The layers of interpretations that have been heaped upon this heroine have made her into a piously observant woman who was dependent on her uncle’s direction. But a reading of the story itself – without the presumptions of the midrashic embellishments – and what emerges is a picture of a surprisingly contemporary woman.
Esther was an orphan. Her parents named her Hadassah, a nice Hebrew name, but she was known to the outside world by a name similar to Ishtar, a pagan goddess. It is a phenomenon we all know – those of us with names like Jack and Scott and Nancy and Marcia. Jews tend to assimilate into the cultural norms of their surroundings, often becoming better practitioners than the native born.
And so it was with Esther. She out-beautified the other contestants for the position of queen, satisfying the king in ways unspoken but heavily implied. She did not keep a kosher diet; she did not observe Shabbat; she did not offer Hebrew prayers. How do I know? Well, she didn’t reveal her Jewishness. She was very comfortable being what we might call today a “secular Jew.”
And yet, when the moment arrived, she recognized the critical role she had to play on behalf of her people. The words of Mordecai that inspire her are, “who knows if it is not for this very purpose that you have reached this position” of influence. And Esther, no more “religious” than the moment before, puts her talents to work for the benefit of the Jews. She and her wise uncle become celebrated in Persia and beyond.

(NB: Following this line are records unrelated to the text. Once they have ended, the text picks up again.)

crystal; space group; case; method; remark; result
monoclinic hafnium oxide (HfO₂); No. 14; baddeleyite-type, a < b < c setting, β = 100°, [010] compression with zero transverse and shear stresses; r2SCAN; -; "E_strain at 0.8% compressive strain 0.6 meV/atom; E_strain at 2% compressive strain 3.7 meV/atom; E_strain at 4% compressive strain 14.6 meV/atom; E_strain at 6% compressive strain 33.7 meV/atom; E_strain at 8% compressive strain 62.3 meV/atom; E_strain at 9% compressive strain 80.2 meV/atom"
polar orthorhombic (Pca21) Hf0.25Zr0.75O2 with Ba on 6.25% of the cation sites and compensating vacancies on 3.12% of the O sites; -; stress-free, one quasi-random Zr23Hf7Ba2O62 cell; LDA; not checked against measurements; computed energy gap (counting any defect levels) 3.64 eV
dissociation of SiF₃I* into SiF₂I* and F* on Si-terminated hexagonal MoSi₂(101̄1); -; -; harmonic transition-state theory on RPBE//rev-vdW-DF2; "a lower path, on which other bonds change too, may exist; further bonds break past the saddle; the reactant is unbound in this method, so this means little"; "log10(k_f/s⁻¹) at 200 °C -3.0; log10(k_f/s⁻¹) at 300 °C -0.3; log10(k_f/s⁻¹) at 400 °C 1.5"
gaseous Al(SiH3)Cl; -; name: chloro(silyl)aluminium; binary-encounter-Bethe (BEB) theory on Hartree-Fock orbitals with an ωB97M-V threshold; not checked against measurements; "electron-impact TICS at 8 eV 0.109 Å²; electron-impact TICS at 10 eV 0.558 Å²; electron-impact TICS at 12 eV 1.07 Å²; electron-impact TICS at 15 eV 2.68 Å²; electron-impact TICS at 20 eV 5.60 Å²; electron-impact TICS at 30 eV 9.06 Å²"
Mo(111) slab with adsorbed atomic B; -; -; rev-vdW-DF2; -; shortest interfacial B–Mo bond, adsorbate B to surface Mo 2.10 Å
cubic diamond (carbon); -; substitutional Cd, charge state +1, 3 unpaired electrons, free-carrier scattering neglected, defect concentration 1 × 10²⁰ cm⁻³; HSE06 (partly with r²SCAN force constants) + T-matrix and Boltzmann transport; "the same calculation in r2SCAN missed its lab check on dopants that give free carriers; leaves out scattering by the defect's spin or reorientation; from a small supercell, whose images affect the defect strongly"; "average inverse relaxation time for phonon-defect scattering at 4 THz (force-constant change ΔK only) 0.44 ns⁻¹; average inverse relaxation time for phonon-defect scattering at 6 THz (force-constant change ΔK only) 2.5 ns⁻¹; average inverse relaxation time for phonon-defect scattering at 8 THz (force-constant change ΔK only) 11 ns⁻¹; average inverse relaxation time for phonon-defect scattering at 12 THz (force-constant change ΔK only) 320 ns⁻¹; average inverse relaxation time for phonon-defect scattering at 16 THz (force-constant change ΔK only) 130 ns⁻¹; average inverse relaxation time for phonon-defect scattering at 24 THz (force-constant change ΔK only) 110 ns⁻¹"
TiSi2; Cmcm; Pt on Si's site, the 4c Si site whose nearest neighbor is Si at 2.38 Å; PBEsol; not checked against measurements; "ΔE_f relative to the most stable Pt site (Ti-rich limit set by E_f = 0 for a native defect) 0.80 eV; ΔE_f relative to the most stable Pt site (Si-rich limit set by E_f = 0 for a native defect) 0.80 eV; defect formation energy relative to the lowest-energy Pt site, with chemical potentials halfway between their extremes 0.80 eV"
an O vacancy near the interface of HfO2/SiO2 on Si(110); -; 0.6 Å into the amorphous SiO2 from interface 2, the first interface of SiO2 with HfO2, at a site bonded to 2 Hf + 1 Si; HSE06; "one site in one model; a metastable level; not converged with the cell's size; this method missed its lab check; includes rebonding"; total mass-weighted displacement, +1/0 16.6 amu^½ Å
gas-phase dissociation ScCl3(OMe2) → ScCl3 + Me2O; -; -; PBE0-D3(BJ)//ωB97X-D3(BJ); not checked against measurements; bond dissociation energy at 0 K 1.44 eV
AlCl3 adsorbed on AlN(0001), with three F for every four top Al atoms; -; coverage 1.00 per nm², intact; r²SCAN+rVV10; "not checked against measurements; partly dissociated, with a bond stretched by over 18%; the slab has an unscreened polarization field; counts from the monomer, though the vapour can be largely dimers; at best metastable, as a reacted form is lower in r2SCAN+rVV10; a bond of the surface opens"; adsorption energy E_ads (negative = exothermic) -3.79 eV
surface reaction Al(CH₃CH(CH₂)CH₃)Br₂(ads) → AlBr₂(ads) + CH₃CH(CH₂)CH₃(ads) on the Al termination of Al₃Ti(110); -; -; harmonic transition-state theory on r²SCAN+rVV10//rev-vdW-DF2; the same calculation in rev-vdW-DF2 missed its lab check on barriers; "log10(k_f/s⁻¹) at 200 °C 8.1; log10(k_f/s⁻¹) at 300 °C 8.8; log10(k_f/s⁻¹) at 400 °C 9.3; 300 °C reverse rate constant per site at unit coverages, log10(k/s⁻¹) 11.1; log10 of the reaction probability per gas-surface collision at 300 °C 0.0"
α-alumina; No. 167; Al self-interstitial, charge 0, spin 1/2, about C3 symmetry, nucleus: O with 4 Al at 1.81 to 2.02 Å, 1.81 Å from the atom with the most spin, mean of 3 alike; PBEsol on HSE06 geometries; the state is in doubt; "¹⁷O isotropic hyperfine coupling constant -81.0 MHz; anisotropic ¹⁷O hyperfine coupling constant b (A∥ = a + 2b) -7.61 MHz; atomic spin population (Voronoi partitioning) 0.060 electrons"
Simulation summary

At the LDA level, AgCl6LiPb2 (space group R3) shows an enthalpy of formation of -1.3 eV atom⁻¹. According to PBEsol, BaLaN (space group P4/nmm) has an enthalpy of formation of -0.8 eV atom⁻¹. According to r2SCAN, GeIn2O6Pt (space group R3) has an enthalpy of formation of -1.3 eV atom⁻¹. At the PET-OMAD-S+D3(BJ) (machine-learned potential) level, GaAl5P4Sb2 (space group Cm) shows an enthalpy of formation of -0.3 eV atom⁻¹. According to rVV10, MgCr2Cl6 (space group C2/m) has an enthalpy of formation of -1.4 eV atom⁻¹. Experiment gives KS (P-62m) a formation enthalpy of -432 kJ/mol for K2S2 (powder, 298.15 K, National Bureau of Standards selected value from evaluated thermochemical measurements). According to LDA, KS (space group P-62m) (remark: doubtful: it includes the strain energy of another functional's geometry) has an enthalpy of formation of -1.0 eV atom⁻¹. According to HSE06, GeZr (space group F-43m) (remark: doubtful: it includes the strain energy of another functional's geometry) has an enthalpy of formation of 0.2 eV atom⁻¹. According to PBEsol, CuInSn (space group P4mm) has an enthalpy of formation of 0.1 eV atom⁻¹. At the LDA level, CSe2 (space group Cmce) shows an enthalpy of formation of 0.9 eV atom⁻¹. At the HSE06 level, Al3MgRh4 (space group Cmmm) (remark: doubtful: it includes the strain energy of another functional's geometry) shows an enthalpy of formation of -1.3 eV atom⁻¹. At the r2SCAN level, As2B2GaN (space group P3m1) shows an enthalpy of formation of -0.3 eV atom⁻¹. According to revTPSS, CrMoO6 (space group P4/mmm) (remark: doubtful: it includes the strain energy of another functional's geometry) has an enthalpy of formation of -1.3 eV atom⁻¹. At the HSE06+D3(BJ) level, C8H6O2 (space group P21/c) shows an enthalpy of formation of -0.1 eV atom⁻¹. According to r2SCAN, Ge2Se5 (space group C2/m) has an enthalpy of formation of 0.0 eV atom⁻¹. According to BEEF-vdW, AlLa12Sn3 (space group P4/mmm) has an enthalpy of formation of -0.4 eV atom⁻¹. According to r2SCAN-L, Al4PtRu3 (space group Pmmm) (remark: doubtful: it includes the strain energy of another functional's geometry) has an enthalpy of formation of -0.8 eV atom⁻¹. According to MACE-MPA-0 (machine-learned potential), Pb3S4Se2Sn3 (space group P3m1) has an enthalpy of formation of -0.5 eV atom⁻¹. At the PBEsol level, OSnZn3 (space group Pm-3m) shows an enthalpy of formation of -0.1 eV atom⁻¹. According to r2SCAN, TaIrO4 (space group Pmn21) has an enthalpy of formation of -2.0 eV atom⁻¹. At the r2SCAN level, Al2C2Ta (space group Immm) shows an enthalpy of formation of 0.0 eV atom⁻¹. According to MACE-MPA-0 (machine-learned potential), C3Mo2NTi2 (space group R-3m) has an enthalpy of formation of -0.6 eV atom⁻¹. According to SCAN+rVV10, AsAu2GaSe4 (space group I-4) has an enthalpy of formation of 0.0 eV atom⁻¹. According to LDA, S2Te2Y3 (space group C2/m) (remark: doubtful: it includes the strain energy of another functional's geometry) has an enthalpy of formation of -1.8 eV atom⁻¹. According to MACE-MPA-0 (machine-learned potential), CoGeMnPt (space group F-43m) has an enthalpy of formation of -0.2 eV atom⁻¹. At the HSE06 level, NiV (space group I41/amd) (remark: doubtful: it includes the strain energy of another functional's geometry) shows an enthalpy of formation of -0.1 eV atom⁻¹. At the PBEsol level, HgPb4S5 (space group R-3m) shows an enthalpy of formation of -0.4 eV atom⁻¹. At the MACE-MPA-0 (machine-learned potential) level, Sc3BiO (space group Pm-3m) shows an enthalpy of formation of -1.4 eV atom⁻¹. At the r2SCAN level, BeCdO2 (space group I-42d) shows an enthalpy of formation of -2.0 eV atom⁻¹. At the PET-MAD-S 1.6+D3(BJ) (machine-learned potential) level, La2MgTe4 (space group R-3m) shows an enthalpy of formation of -1.5 eV atom⁻¹. According to SevenNet-0 (machine-learned potential), Cd2Te3Zn (space group Immm) has an enthalpy of formation of -0.3 eV atom⁻¹. According to RPA@PBEsol, Ga3Mn2 (space group P-3m1) (ferromagnetic) (remark: doubtful: it includes the strain energy of another functional's geometry) has an enthalpy of formation of -0.1 eV atom⁻¹. According to r2SCAN, As4La5P (space group Immm) has an enthalpy of formation of -1.9 eV atom⁻¹.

It is an oft-repeated story – the Jew who strikes out on her or his own, hiding the truth about identity, and succeeds beyond expectation. The inclusion of this book in the Bible may very well have been a conscious attempt at what we today call outreach. Its content and context speak to larger and smaller numbers throughout history who have taken quiet pride in their Jewishness but would not be bothered with public practice.
It is a story worth remembering as we encounter the quiet Jews in our world. All of us have to observe and remember Shabbat. Some of us don’t. But each Jew will someday find an opportunity to use those skills, native or honed, to advance the cause of our people and a better world. And who knows if it is not for that very purpose that each of us reaches our particular position.